Multiscale Anisotropic Harmonic Filters on non Euclidean domains

TL;DR

This paper presents Multiscale Anisotropic Harmonic Filters (MAHFs) for analyzing signal variations on non-Euclidean domains like meshes, point clouds, and graphs, combining heat diffusion and directional information for multi-scale filtering.

Contribution

The introduction of MAHFs that integrate heat kernel smoothing with local directional data for effective pattern analysis on complex non-Euclidean structures.

Findings

Effective multi-scale filtering demonstrated on 3D meshes.

Successful detection of curvature and signal variations.
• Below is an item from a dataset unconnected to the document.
DFT results

Compound; Space group; System; Theory; Remark; Result
GeSi3; P-4m2, No. 115; substitutional phosphorus on the silicon site (PSi), ordered alloy, 1c site with 4 Si nearest neighbors at an average distance of 2.36 Å; r2SCAN meta-GGA; may be far off, from a poor partition; Bader charge of the P atom (defect charge +1) -1.57 e
Si2CN4; Aea2; P on Si's site; r2SCAN meta-GGA; -; "Bader charge of the P atom (defect charge +1) 3.71 e; Bader charge of the P atom (defect charge -1) 2.13 e"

Application to surface normals and luminance signals.

Abstract

This paper introduces Multiscale Anisotropic Harmonic Filters (MAHFs) aimed at extracting signal variations over non-Euclidean domains, namely 2D-Manifolds and their discrete representations, such as meshes and 3D Point Clouds as well as graphs. The topic of pattern analysis is central in image processing and, considered the growing interest in new domains for information representation, the extension of analogous practices on volumetric data is highly demanded. To accomplish this purpose, we define MAHFs as the product of two components, respectively related to a suitable smoothing function, namely the heat kernel derived from the heat diffusion equations, and to local directional information. We analyse the effectiveness of our approach in multi-scale filtering and variation extraction. Finally, we present an application to the surface normal field and to a luminance signal textured to a mesh, aiming to spot, in a separate fashion, relevant curvature changes (support variations) and signal variations.